» WHAT IS REQUIRED
Below are records; work out how many of their lines hold the string "type" and give that number alone.

» MATERIAL FOR THIS EXERCISE
Computed values

CoCu4Ta (#216), in the TaIrCu4 lattice by r2SCAN+rVV10 → calculated VBM–CBM gap 0.0 eV
MgCd2Zn4O7 (Cm), +1% biaxial strain in the (001) plane by HSE → calculated VBM–CBM gap 2.1 eV
SrSnO3 (Imma) by HSE → calculated VBM–CBM gap 3.5 eV [experiment: SrSnO3 (Pnma): band gap 4.0 eV (approximate value)]
Li2CrInO4 (C2/m) by evGW@r2SCAN → calculated VBM–CBM gap 4.3 eV
KLi2RbTe2 (#99) by r²SCAN → calculated VBM–CBM gap 2.9 eV
Pt3S3SeTe2 (#156), biaxial ε_∥ = +2.4%, (0001) plane by optB88-vdW → calculated VBM–CBM gap 0.0 eV
BaCaGeS4 (#11) by Hartree-Fock → calculated VBM–CBM gap 9.8 eV
Cd5S3Te2 (R3m) by r²SCAN → calculated VBM–CBM gap 0.3 eV [experiment: CdS0.6Te0.4 (alloy): optical gap 1.54 eV (film, direct allowed transition, Tauc plot)]
MoO12Y6 (#148), -3% [11-20] uniaxial strain by HSE → calculated VBM–CBM gap 3.6 eV
Ge2O7ScY (#5), biaxial ε_∥ = -2.4%, (001) plane by DD-RSH-CAM → calculated VBM–CBM gap 8.0 eV
Bi2O6Sr (#162), biaxial ε_∥ = +4.5%, (10-10) plane by DD-RSH-CAM+SOC → calculated VBM–CBM gap 4.0 eV [experiment: unstrained Bi2O6Sr (P-31m): optical gap 2.0 eV (diffuse reflectance)]
wolframite-type MgMoO4 (#13), P = 4 GPa by GGA-PBEsol → calculated VBM–CBM gap 2.6 eV [experiment: MgMoO4 (C2/m) at ambient pressure: band gap 4.97 eV (single crystal, optical absorption edge)]
Al2B4Hf3 (#155), +1.6% strain along the [1-100] axis, no transverse cell relaxation by HSE → calculated VBM–CBM gap 0.0 eV
Nb2MoW (Imm2) by HSE → calculated VBM–CBM gap 0.0 eV
Mg6NPSb2 (#225) by GGA-PBEsol → calculated VBM–CBM gap 0.7 eV
AgAlSr2 (#38) by HSE → calculated VBM–CBM gap 0.0 eV
GeS2 (#58) by HISS → calculated VBM–CBM gap 0.8 eV [experiment: GeS2 (phase not stated): band gap 3.4 eV]
CuIr2Nb (#123) by HSE → calculated VBM–CBM gap 0.0 eV
Al8NiZr2 (#123) by HSE → calculated VBM–CBM gap 0.0 eV
Cs2F5Ni (#123), -3.6% strain along the [001] axis, no transverse cell relaxation by GGA-PBEsol → calculated VBM–CBM gap 0.5 eV
Cu4InSn (#216) by HISS → calculated VBM–CBM gap 0.0 eV
ZnSnP2 (P-4m2), at 8 GPa by v2-sregTM → calculated VBM–CBM gap 1.0 eV [experiment: ZnSnP2 (I-42d) at ambient pressure: band gap 1.45 eV (298 K)]
S6Sn3Te2Ti (#156), -1.5% [11-20] uniaxial strain by HSE06+D3(BJ) → calculated VBM–CBM gap 0.0 eV
BeGeSb2 (#122) by HSE → calculated VBM–CBM gap 0.5 eV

r2SCAN+rVV10 predicts that trigonal BaCd2P2 [P-3m1] has a formation enthalpy of -0.76 eV/atom.

r2SCAN+rVV10 predicts that Na2CuP [Cmcm] has a B_0 of 39 GPa.

diffusion Monte Carlo on cohesion (with LDA's fixed nodes) gives tetragonal Ba4F6O [P-42m] a diffusion Monte Carlo cohesive energy of 5.26 eV/atom.

r2SCAN gives tetragonal NbO4Sr2 [I4/mmm] a B_0 of 141 GPa.

r2SCAN predicts that cubic B6Co21Sc2 [Fm-3m] has a net magnetic moment μ of 1.00 μB per atom.

r2SCAN predicts that Mn5RhAs3 [Amm2] has a B_0 of 87 GPa.

HSE06 gives tetragonal Be2Gd2GeO7 [P-42_1m] a calculated minimum direct band gap of 6.33 eV.

r2SCAN gives B2 MgAu [Pm-3m] a net magnetic moment μ of 0.00 μB per atom.

r2SCAN gives orthorhombic CuMg3Rh2 [Cmmm] a volumetric mass density of 6.41 g/cm^3, an E_compound − E_competing phases of -10 meV/atom, a cohesion energy of 3.72 eV/atom and a Fermi-level density of states of 0.19 per eV per atom.

r2SCAN predicts that ZrTi5N6 [C2/m] has a formation enthalpy of -1.91 eV/atom.

r2SCAN+U predicts that monoclinic CCuLiNa2O7P [P2_1/m] has a volumetric mass density of 3.14 g/cm^3 and an E_compound − E_competing phases of 10 meV/atom.

HSE06 gives palmierite-type Ba3O8P2 a calculated minimum direct band gap of 7.10 eV.

r2SCAN+rVV10 gives rhombohedral RbSbTe2 [R-3m] a volumetric mass density of 5.21 g/cm^3, an E_compound − E_competing phases of -4 meV/atom and a cohesion energy of 2.76 eV/atom.

r2SCANh predicts that tetragonal GeO8Zr3 [I-42m] has a formation enthalpy of -3.30 eV/atom.

r2SCAN+rVV10 gives tetragonal BPSi2 [I-42d] a net magnetic moment μ of 0.00 μB per atom.

the Bethe-Salpeter equation (on r2SCAN's bands, from HSE06's gap) gives trigonal BaMgO2 [P3_121] (gap: HSE06) an optical gap (first bright exciton, based on the HSE06 fundamental gap) of 4.26 eV.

» EXPECTED ANSWER
2